_Exercise prompt_:
According to the post about a long web-scraping operation, what message does the JsonResponse returned by my_view contain?

_Text section_:
1

My interface must give users an option to start a long web-scraping operation, which could take from some minutes to a couple of hours. As this operation runs, it will persist data to the database. It's coded in this fashion:

def my_view(request):
    batch = BatchTable.objects.create(user=request.user)  # Batch model registers who started the operation
    try:
        long_running_operation(batch)  # How can THIS be made to run after response being sent?
    except Exception as ex:
        batch.fail = str(ex)
        batch.failed = datetime.now()
        batch.save()
    return JsonResponse({'success': 'True', 'message': 'Batch started'})


def long_running_operation(batch):
    list_response = requests.get('https://agiven.web.service/rest/api/objects')
    object_list = list_response.json()
    batch.total = len(object_list)
    batch.save()
    for object_entry in list_response.json():
        object_response = requests.get(f'https://agiven.web.service/rest/api/objects/{object_entry.id}')
        object_dict = object_response.json()
        object_dict['batch'] = batch  # to link the entry to the batch in which it was read and created
        ObjectTable.objects.create(**object_dict)  # to persist object data in the bd
        batch.progress += 1
        batch.save()
    batch.finalized = datetime.now()

_Data shown_:

0.5658, 0.5882, 0.3996], ["O", "1a", 0.7973, 0.3357, 0.1555], ["O", "1a", 0.9041, 0.1004, 0.1746], ["O", "1a", 0.9881, 0.3051, 0.1724], ["O", "1a", 0.8869, 0.2565, 0.4299], ["O", "1a", 0.8128, 0.822, 0.1179], ["O", "1a", 0.8977, 0.5842, 0.1907], ["O", "1a", 0.9689, 0.787, 0.2982], ["O", "1a", 0.8021, 0.7443, 0.4209], ["O", "1a", 0.8943, 0.9218, 0.8067], ["O", "1a", 0.7858, 0.1569, 0.8209], ["O", "1a", 0.7018, 0.9546, 0.8214], ["O", "1a", 0.7931, 0.0036, 0.552], ["O", "1a", 0.9007, 0.4306, 0.8495], ["O", "1a", 0.786, 0.6586, 0.8188], ["O", "1a", 0.7104, 0.4505, 0.8338], ["O", "1a", 0.8117, 0.4876, 0.5714], ["O", "1a", 0.2306, 0.0995, 0.8444], ["O", "1a", 0.1181, 0.3316, 0.8631], ["O", "1a", 0.0404, 0.122, 0.8604], ["O", "1a", 0.1234, 0.1816, 0.5913], ["O", "1a", 0.2301, 0.5857, 0.8175], ["O", "1a", 0.1125, 0.7913, 0.714], ["O", "1a", 0.0414, 0.6307, 0.8928], ["O", "1a", 0.1035, 0.5566, 0.5881], ["O", "1a", 0.5678, 0.2626, 0.8311], ["O", "1a", 0.4529, 0.4926, 0.8127], ["O", "1a", 0.3776, 0.2839, 0.8177], ["O", "1a", 0.4788, 0.3269, 0.556], ["O", "1a", 0.5653, 0.7612, 0.8207], ["O", "1a", 0.4517, 0.992, 0.806], ["O", "1a", 0.3745, 0.7834, 0.8111], ["O", "1a", 0.4731, 0.8271, 0.549], ["O", "1a", 0.0248, 0.9929, 0.4981], ["H", "1a", 0.3637, 0.8619, 0.4481], ["H", "1a", 0.1901, 0.4748, 0.4899], ["H", "1a", 0.5287, 0.1898, 0.4641], ["H", "1a", 0.5343, 0.6844, 0.4578], ["H", "1a", 0.8563, 0.3577, 0.49], ["H", "1a", 0.7929, 0.8446, 0.4753], ["H", "1a", 0.9471, 0.0188, 0.5066], ["H", "1a", 0.0629, 0.077, 0.5334], ["H", "1a", 0.0503, 0.9101, 0.5717]]}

_The completed task_:
Batch started